Although this process is appealingly simple from the WAP developer's point of view, it's pretty unworkable as soon as you entertain any kind of multi-modal scenario. First, if the user merely wants to have the next part of a menu selection process handled by voice (via VoiceXML) rather than via on-screen menu, the wait from menu selection to voice prompt is going to be unbearably long. That's because you aren't just switching gears back at the server - you're actually hanging up the call, then dialing up a new number and waiting for the call to be picked up by the telephony board on the VoiceXML server. Wireless call completion, to be perfectly blunt, takes forever.

On the more hopeful side, there's nothing about WAP that says a WAP session has to be transported via circuit-based connection. It's just that circuit-switched data connections are the standard equipment for the majority of wireless carriers right now. Look a little into the future, and the need to tie up a circuit to transfer data drops out of the picture. In either a CDPD (cellular digital packet data) or a CDMA (code division multiple access) network, the WAP interface enjoys an "always on" status (or the appearance of one - the realities of battery power dictate something closer to waiting in a sleep mode between user sessions, but the point here is that you don't have to wait for the call to go through). In general, though, in most of the U.S. today, when a phone needs to be used for voice, any WAP session in process closes and the user has a good half minute or so to wait before anything else happens.

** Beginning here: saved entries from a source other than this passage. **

BaNi3Se4 in C2/m, #12
functional: DFT-r2SCAN
crystal density: 5.39 g/cc
decomposition energy (negative if stable): 95 meV per atom
cohesive energy: 4.03 eV atom⁻¹

manganese(III) oxide (Mn2O3) in Fdd2, #43
functional: r2SCAN+U
crystal density: 5.18 g/cc
experiment: Mn2O3 (bixbyite, Ia-3): density 5.027 g/cm³ (X-ray density from cell volume, diffraction)

ZnRh2SnO6 in P2_1, #4
functional: r2SCAN+rVV10
crystal density: 7.16 g/cc
decomposition energy (negative if stable): 43 meV per atom
cohesive energy: 4.76 eV atom⁻¹

TaMn6Pd in Amm2, #38
functional: DFT-r2SCAN
crystal density: 8.62 g/cc
decomposition energy (negative if stable): 111 meV per atom
cohesive energy: 3.99 eV atom⁻¹
density of states at the Fermi energy: 0.67 per eV per atom

CuAsF5 in P2_1/m, #11
functional: r2SCAN+rVV10
crystal density: 4.13 g/cc
decomposition energy (negative if stable): 160 meV per atom
cohesive energy: 3.61 eV atom⁻¹

Pt2TiGe in Pmm2, #25
functional: DFT-r2SCAN
crystal density: 12.75 g/cc
decomposition energy (negative if stable): 126 meV per atom
cohesive energy: 5.73 eV atom⁻¹
density of states at the Fermi energy: 0.30 per eV per atom

CuGaSnGeAs4 in I-4, #82
functional: DFT-r2SCAN
crystal density: 5.51 g/cc
decomposition energy (negative if stable): 9 meV per atom
density of states at the Fermi energy: 0.01 per eV per atom

YReNSeF2 in P-1, #2
functional: r2SCAN+rVV10
crystal density: 6.79 g/cc
decomposition energy (negative if stable): 88 meV per atom
cohesive energy: 5.92 eV atom⁻¹

IrMo3Te5 in P-1, #2
functional: r2SCAN+rVV10
crystal density: 7.50 g/cc
decomposition energy (negative if stable): 46 meV per atom

Sc10Ti13N27 in C2/m
functional: DFT-r2SCAN
crystal density: 4.39 g/cc
decomposition energy (negative if stable): 49 meV per atom
cohesive energy: 6.47 eV atom⁻¹
density of states at the Fermi energy: 0.10 per eV per atom

Zr2Cr3Si5 in P6_3/mmc, #194
functional: DFT-r2SCAN
crystal density: 4.95 g/cc
decomposition energy (negative if stable): 257 meV per atom
cohesive energy: 4.80 eV atom⁻¹
density of states at the Fermi energy: 0.48 per eV per atom

Cu5InSe4 in P2_1, #4
functional: r2SCAN+rVV10
crystal density: 6.47 g/cc
decomposition energy (negative if stable): 82 meV per atom
cohesive energy: 3.63 eV atom⁻¹
density of states at the Fermi energy: 0.00 per eV per atom

BaZnTi2N4 in P6_122, #178
functional: DFT-r2SCAN
crystal density: 4.39 g/cc
decomposition energy (negative if stable): 15 meV per atom
cohesive energy: 5.28 eV atom⁻¹

Co6O7 in C2/m, #12
functional: r2SCAN+U+rVV10
crystal density: 5.72 g/cc
decomposition energy (negative if stable): 140 meV per atom

Ti2Ta4VCr11 in P-3m1
functional: DFT-r2SCAN
crystal density: 9.78 g/cc
decomposition energy (negative if stable): 41 meV per atom
cohesive energy: 4.66 eV atom⁻¹
density of states at the Fermi energy: 0.55 per eV per atom

Cs4NaPbNS3 in P1
functional: DFT-r2SCAN
crystal density: 4.02 g/cc
decomposition energy (negative if stable): 63 meV per atom
cohesive energy: 3.00 eV atom⁻¹

Ca2MgP2 in Cmc2_1, #36
functional: DFT-r2SCAN
crystal density: 2.35 g/cc
decomposition energy (negative if stable): -9 meV per atom
cohesive energy: 3.78 eV atom⁻¹

Bi2WTe5 in P3, #143
functional: r2SCAN+rVV10
crystal density: 7.96 g/cc
decomposition energy (negative if stable): 135 meV per atom
cohesive energy: 3.33 eV atom⁻¹
density of states at the Fermi energy: 0.34 per eV per atom

Cu2AuGe in Pmma, #51
functional: DFT-r2SCAN
crystal density: 10.40 g/cc
decomposition energy (negative if stable): 32 meV per atom
density of states at the Fermi energy: 0.24 per eV per atom

Na3Os2Sb5 in Pc, #7, NM calculation
functional: DFT-r2SCAN
crystal density: 7.41 g/cc
cohesive energy: 3.38 eV atom⁻¹

Ce2Al7 in Imma, #74
functional: DFT-r2SCAN
crystal density: 4.27 g/cc
decomposition energy (negative if stable): 58 meV per atom
cohesive energy: 4.03 eV atom⁻¹
density of states at the Fermi energy: 0.72 per eV per atom

Fe3Ni in P6_3/mmc, #194
functional: DFT-PBEsol
crystal density: 9.15 g/cc
decomposition energy (negative if stable): 94 meV per atom
density of states at the Fermi energy: 1.30 per eV per atom

CaMgCu4 in F-43m, #216
functional: revTPSS
crystal density: 5.79 g/cc
density of states at the Fermi energy: 0.57 per eV per atom

AgNbS2 in P2_1/m, #11, NM calculation
functional: r2SCAN+rVV10
crystal density: 5.69 g/cc
cohesive energy: 4.90 eV atom⁻¹
density of states at the Fermi energy: 0.056 per eV per atom

AlMo4N5 in Cm, #8
functional: DFT-r2SCAN
crystal density: 8.04 g/cc
decomposition energy (negative if stable): 223 meV per atom
cohesive energy: 5.55 eV atom⁻¹
density of states at the Fermi energy: 0.16 per eV per atom

iron(III) sulfide (Fe2S3) in Cmc2_1, #36
functional: r2SCAN+rVV10
crystal density: 3.34 g/cc
decomposition energy (negative if stable): 116 meV per atom
cohesive energy: 4.26 eV atom⁻¹
experiment: Fe2S3 (phase not stated): density 4.3 g/cm³ (given as specific gravity)

NiAs-type BaO in P63/mmc
functional: DFT-r2SCAN
crystal density: 6.20 g/cc
decomposition energy (negative if stable): 15 meV per atom
cohesive energy: 5.18 eV atom⁻¹
experiment: BaO (Fm-3m): cohesive energy 983 kJ/mol (298 K, standard enthalpy of atomisation); BaO (rock salt, Fm-3m): density 6.001 g/cm³ (296 K, X-ray density)

Ag2RhHfO5 in P2_1/m, #11
functional: DFT-r2SCAN
crystal density: 8.09 g/cc
decomposition energy (negative if stable): 141 meV per atom
cohesive energy: 5.02 eV atom⁻¹

NaSr2CrF8 in P2_1/c, #14
functional: r2SCAN+U
crystal density: 4.03 g/cc
decomposition energy (negative if stable): -6 meV per atom

Ca4TiO2S4 in I4/mmm, #139, NM calculation
functional: DFT-r2SCAN
crystal density: 2.99 g/cc
cohesive energy: 5.41 eV atom⁻¹

TaWCo4B2 in P2_1/m, #11
functional: DFT-r2SCAN
crystal density: 12.27 g/cc
decomposition energy (negative if stable): 66 meV per atom
cohesive energy: 6.20 eV atom⁻¹
density of states at the Fermi energy: 0.47 per eV per atom

cobalt diselenide (CoSe2) in Pnma, #62, NM calculation
functional: DFT-r2SCAN
crystal density: 6.90 g/cc
cohesive energy: 3.57 eV atom⁻¹
density of states at the Fermi energy: 0.423 per eV per atom
experiment: CoSe2 (trogtalite, Pa-3): density 7.12 g/cm³ (calculated from X-ray cell)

Furthermore, when the WAP session terminates, the context of the current WML deck (that is, series of related cards/pages) is lost. Next time the user invokes the WAP browser, they'll start at their home deck.

It's irksome to lose the context of a session for a couple of reasons. First, navigating through a WAP application is slow - you've only got a few lines of options, of which only three or four are going to show onscreen at any given moment. Nor does a typical handset display have the space for much in the way of navigational aids. Once a user's gone into a process more than a couple of WAP cards' worth, they may well not remember just how they got there.